Sunday’s attack brought the death toll to at least 157 people since the Trump administration began targeting those it calls “narcoterrorists” in small vessels in early September.
As with most of the military’s statements on the more than 40 known strikes in the Eastern Pacific Ocean and Caribbean Sea, US Southern Command said it targeted alleged drug traffickers along known smuggling routes. The military did not provide evidence that the vessel was ferrying drugs. It posted a video on X that showed a small boat being blown up as it floated on the water.
President Donald Trump has said the US is in “armed conflict” with cartels in Latin America and has justified the attacks as a necessary escalation to stem the flow of drugs into the United States. But his administration has offered little evidence to support its claims of killing “narcoterrorists.”
In a meeting with Latin American leaders on Saturday, Trump encouraged them to join the US in taking military action against drug-trafficking cartels and transnational gangs, which he said pose an “unacceptable threat” to the region’s national security.
To that end, Ecuador and the United States conducted military operations this past week against organized crime groups in the South American country.
With Saturday’s gathering, Trump aimed to demonstrate that he remains committed to focusing US foreign policy on the Western Hemisphere, even while waging a war on Iran that has had repercussions across the Middle East.

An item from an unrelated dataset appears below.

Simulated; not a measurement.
{"formula": "MgGaN", "space_group": "P4/nmm", "property": "optical response and colour of a metal", "method": {"name": "r²SCAN", "program": "dft", "known_error": "In our tests on 21 metals, its reflectance near 633 nm missed the measured one by 4 percentage points in the median, but by 19 to 28 in copper, TiN and AuAl₂, and in an earlier test by 38 in VN."}, "notes": ["The spectrum is that of independent particles, without local fields or spin–orbit coupling. The free electrons' damping isn't calculated, but taken as 0.1 eV. The transitions between bands are smeared by 0.1 eV, and their lifetimes, which would smooth peaks and dips, are left out.", "A reflectance is a flat surface's at normal incidence, and the colour is that of its mirror reflection in daylight. They and ε are means over polarisations. The film is free-standing and has that mean ε, and the sunlight is AM1.5G. The sphere is far smaller than the wavelength, and a value for a range is a mean over photon energy.", "The lowest plasmon is taken as the first energy at which ε₁ rises through zero with an ε₂ under 2, or under 5 if that zero is sharp. The strongest peak of energy loss can lie far higher. Over 8 eV ε₁ often grazes zero, so the plasmon can be many eV wide, and another zero could have counted. Its energy hasn't been tested against measurement."], "structure": {"origin_choice": 2, "cell": {"a": 3.176, "c": 7.443}, "sites": [["Mg", "2c", 0.25, 0.25, 0.1271], ["Ga", "2c", 0.25, 0.25, 0.5909], ["N", "2c", 0.25, 0.25, 0.8401]], "relaxed_in": "r²SCAN", "starting_structure": "a guess, made by putting other elements into another crystal's structure, and relaxing or resizing it with learned potentials"}, "values": {"unscreened_plasma_energy_of_free_electrons_eV": 6.13, "least_unscreened_plasma_energy_over_polarisations_eV": 0.7, "polarisation_of_plasmon_and_onset": "across c", "lowest_plasmon_eV": 11.93, "interband_onset_eV": null, "reflectance_percent": {"450 nm": 39, "550 nm": 60, "633 nm": 67, "650 nm": 68}, "permittivity_at_633_nm": {"ε1": -2.2, "ε2": 1.9}, "interband_ε2": {"0.5 eV": 11, "0.75 eV": 4.3, "1 eV": 1.7, "1.25 eV": 1.1, "1.5 eV": 0.83, "2 eV": 1.5, "3 eV": 3.9, "5 eV": 7.5}, "plasmonic_quality_−ε1/ε2_at_633_nm": 1.2, "colour_CIELAB": {"L*": 82, "a*": -1, "b*": 20, "C*": 20}, "sunlight_absorbed_by_an_opaque_piece_percent": 37, "daylight_through_a_10_nm_film_percent": 78, "width_of_hyperbolic_range_eV": 2.27, "absorption_of_a_small_sphere_in_water_um2_per_um3": {"400 to 700 nm": 39, "700 to 1350 nm": 1.0}, "mean_interband_ε2_from_800_to_2500_nm": 3.2}, "ground_state": {"method": "r²SCAN", "program": "dft", "energy_above_hull_meV_per_atom": 70, "magnetic_order": "none"}, "notes_on_the_results": {"notes": ["The free electrons' plasma energy is 6.13 eV (7.5 across c and 0.7 along c). The plasmon is given for light polarised across c, where the crystal conducts best. That polarisation's ε₁ first rises through zero at 3.17 eV, but with an ε₂ of 3.5 that is too damped to count as a plasmon. With such a loss a zero counts only if its width is under a fifth of its energy, and this one's width is 1.78 eV. The lowest zero that is sharp, or has little loss, is the plasmon at 11.93 eV.", "Up to 8 eV, the mean ε₂ of the transitions between bands has a local peak of 10 at 6.1 eV. For light polarised across c, the ε₂ of the transitions between bands is already over 1 at 0.3 eV, the lowest energy that is looked at, so no onset is given. But it falls under 1 higher up. Counting only energies below 5 eV, it stays there longest from 1.46 eV, and that stretch ends at 1.73 eV. A clear window, in which it stays under 1 just above the plasmon, is looked for only where the plasmon lies under 5 eV.", "At 633 nm, by axis, ε is −9.1 + 2.4i across c and 11 + 1.0i along c. Depending on the polarisation, it reflects 86% across c and 30% along c, a contrast of 56 points.", "Between 0.5 and 5 eV, a small sphere of it in water absorbs with its most prominent peak at 2.48 eV, where its cross-section for each volume is 67 μm² per μm³ and ε is −3.5 + 2.7i for the polarisation that absorbs most. The sphere's plasmon needs ε₁ near −3.5 and a small ε₂.", "From 0.3 eV, the lowest energy that is looked at, to 2.57 eV the crystal is hyperbolic: ε₁ is negative for one polarisation and positive for another, and in both larger in size than ε₂. The loss matters least at 1.40 eV, where ε is −25 + 3.1i across c and 10 + 0.59i along c. Its upper end is set by the negative ε₁, and just beyond it ε is −2.8 + 2.8i across c."]}, "run_times": {"this_property": ["r²SCAN single point with independent-particle optics (6 atoms, 768 k-points, 25 empty bands): 6.9 min on 4 vCPUs (AMD EPYC)."]}}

Critics have questioned the overall legality of the boat strikes as well as their effectiveness, in part because the fentanyl behind many fatal overdoses is typically trafficked to the US over land from Mexico, where it is produced with chemicals imported from China and India.
The boat strikes also drew intense criticism following the revelation that the military killed survivors of the very first boat attack with a follow-up strike. The Trump administration and many Republican lawmakers said it was legal and necessary, while Democratic lawmakers and legal experts said the killings were murder, if not a war crime.